Voltage Pictures, which previously engaged in a lengthy court battle to require Canadian ISPs to disclose the names of alleged file sharers, has adopted a new legal strategy. This week, the company filed an unusual application in federal court, seeking certification of a reverse class action against an unknown number of alleged uploaders of five movies using BitTorrent (The Cobbler, Pay the Ghost, Good Kill, Fathers and Daughters, and American Heist). The use of reverse class actions is very rare in Canada (only a few have been reported). There were attempts to use the mechanism in copyright claims in the U.S. several years ago without success.
The Voltage filing seeks certification of the class, a declaration that each member of the class has infringed its copyright, an injunction stopping further infringement, damages, and costs of the legal proceedings. Voltage names as its representative respondent John Doe (linked to a Rogers IP address). It admits that it does not know the names or identifies of any members of its proposed class, but seeks to group anyone in Canada who infringed the copyright on one of the five movies. Voltage does not say how many people it has identified as infringing its copyright. It urges the court to issue an order to stop the infringement and to assess damages to be paid by each person.
The case raises many questions, most notably whether a reverse class action can be used an effective technique to target copyright infringement. Class actions typically involve a representative plaintiff who represents many others who have suffered the same harms from the actions of the defendant. Reverse class actions feature a single plaintiff (Voltage) and multiple defendants (the alleged file sharers). The most comprehensive examination of reverse class actions in Canada I could find comes from Ian Leach, who notes that while the strategy has rarely been used, there have been a few such cases in Ontario (the federal court rules have similar provisions).
There are several barriers to starting a reverse class action. In 2013, an Oregon court dismissed a similar Voltage lawsuit, concluding that the company “was unfairly using the court’s subpoena power in a “reverse class-action suit” to save on legal expenses and possibly to intimidate defendants into paying thousands of dollars for viewing a movie that can be bought or rented for less than $10.” Another reverse class action was tossed in U.S. federal court in Illinois in 2011, with the judge expressing concern that the case was little more than a “fishing expedition.” A New York Law School Review note comprehensively canvasses the issue from a U.S. perspective, arguing that the cases cannot be certified under U.S. law and that they raise significant issues of fairness.
One of the biggest concerns involves questions of representation for the defendant class. Before certification, the court will want assurance that the interests of the defendants will be fairly represented. But who will represent those interests? Who will pay for the legal counsel? Unlike a plaintiff-led class action, where lawyers are often willing to invest in the case, there is no payoff at the end of this case and finding someone to represent the class will be a challenge when the only named representative is John Doe #1. If the representation issue is addressed, there will be additional concerns related to commonality (there may be a common copyright claim, but the defences may differ) and identification of the scope of the class, which appears to be indefinite.
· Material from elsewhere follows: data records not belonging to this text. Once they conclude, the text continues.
SnO2(100)/KCl(100) interface; r2SCAN+rVV10 with HSE06 band edges; ΔE_v (SnO2 relative to KCl) -0.281 eV; ΔE_c (SnO2 relative to KCl) -4.02 eV
LaS(100)/CaCN2(01-12); r2SCAN+rVV10 (remark: this method failed a lab check: work of separation); work per unit area to separate the interface into two free surfaces 0.579 J m-2
GaAs/Ga0.875In0.125As heterojunction, (001) orientation, at the in-plane lattice constant of In0.125Al0.875As; HSE06 with spin–orbit coupling; ΔE_c (Ga0.875In0.125As relative to GaAs) -0.136 eV; ΔE_v (GaAs relative to Ga0.875In0.125As) 0.0200 eV; theoretical energy gap of GaAs 1.14 eV; theoretical energy gap of Ga0.875In0.125As 1.02 eV
Si0.8125Ge0.1875/Ge on Si0.25Ge0.75(001); HSE06 with spin–orbit coupling; ΔE_c (Ge relative to Si0.8125Ge0.1875) 0.581 eV; ΔE_v (Si0.8125Ge0.1875 relative to Ge) -0.562 eV; theoretical energy gap of Si0.8125Ge0.1875 0.684 eV; theoretical energy gap of Ge 0.704 eV
P63/mmc Zn(0001) on P42/mnm TaO2(100), fit 3; r2SCAN+rVV10; work per unit area to separate the interface into two free surfaces 0.420 J m-2; minimum distance across the interface d_min 2.03 angstrom; contact potential difference Φ(Zn) − Φ(TaO2) -0.245 eV
interface between Sc3Al and amorphous HfO2; r2SCAN with HSE06 band edges (remark: a learned potential made the glass; doubtful); p-type Schottky barrier height 4.50 eV
Ca-terminated CaSnO3(010) covered by Pd(111); r2SCAN+rVV10 with HSE06 band edges; n-type Schottky barrier height 1.17 eV
SnSb2Te4/GaSe heterobilayer; HSE06 with r2SCAN's spin-orbit shift; theoretical energy gap of GaSe 2.98 eV; theoretical energy gap of SnSb2Te4 0.585 eV
Ti5Se4(110)/Au(100), fit 4; r2SCAN+rVV10; work per unit area to separate the interface into two free surfaces 1.45 J m-2; minimum distance across the interface d_min 2.60 angstrom; contact potential difference Φ(Ti5Se4) − Φ(Au) -1.57 eV
InP(110)/CaZn2As2(10-11), fit 3; r2SCAN+rVV10; work per unit area to separate the interface into two free surfaces 0.555 J m-2; minimum distance across the interface d_min 2.35 angstrom; interface dipole Δ 0.733 eV
AgScO2(01-12)/BaSnO3(100) interface; r2SCAN+rVV10 with HSE06 band edges; ΔE_v (AgScO2 relative to BaSnO3) 1.10 eV; ΔE_c (AgScO2 relative to BaSnO3) 2.04 eV
Fm-3m BaO(100) on Pbam Bi2Al4O9(001); r2SCAN+rVV10 with HSE06 band edges; ΔE_v (BaO relative to Bi2Al4O9) 0.0815 eV; ΔE_c (BaO relative to Bi2Al4O9) -0.551 eV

Beyond the certification challenges, one of the primary barriers to reverse class actions is that defendants have the option of opting out of the class. This suggests that even if certified, any and all defendants will have the right to opt-out. In other words, after going through the process of trying to meet the requirements for class proceedings, all the defendants will be permitted to simply walk away.
Opting-out will pose its own sets of challenges as defendants will presumably want to have their anonymity safeguarded if they choose to opt-out. Voltage may be counting on the possibility of self-identification as a deterrence against opting out, but the court could establish a mechanism to allow for full exercise of the right to opt-out without being forced to disclose personal identity. The privacy issue related to the identification of the individuals is a separate matter that has its own process under Canadian law.
Class action experts may be able to shed more light on the issues related to a reverse class action, but at first glance this Voltage lawsuit is a puzzling strategy that should face stiff opposition from courts concerned with procedural fairness and appropriate representation of the interests of all class members.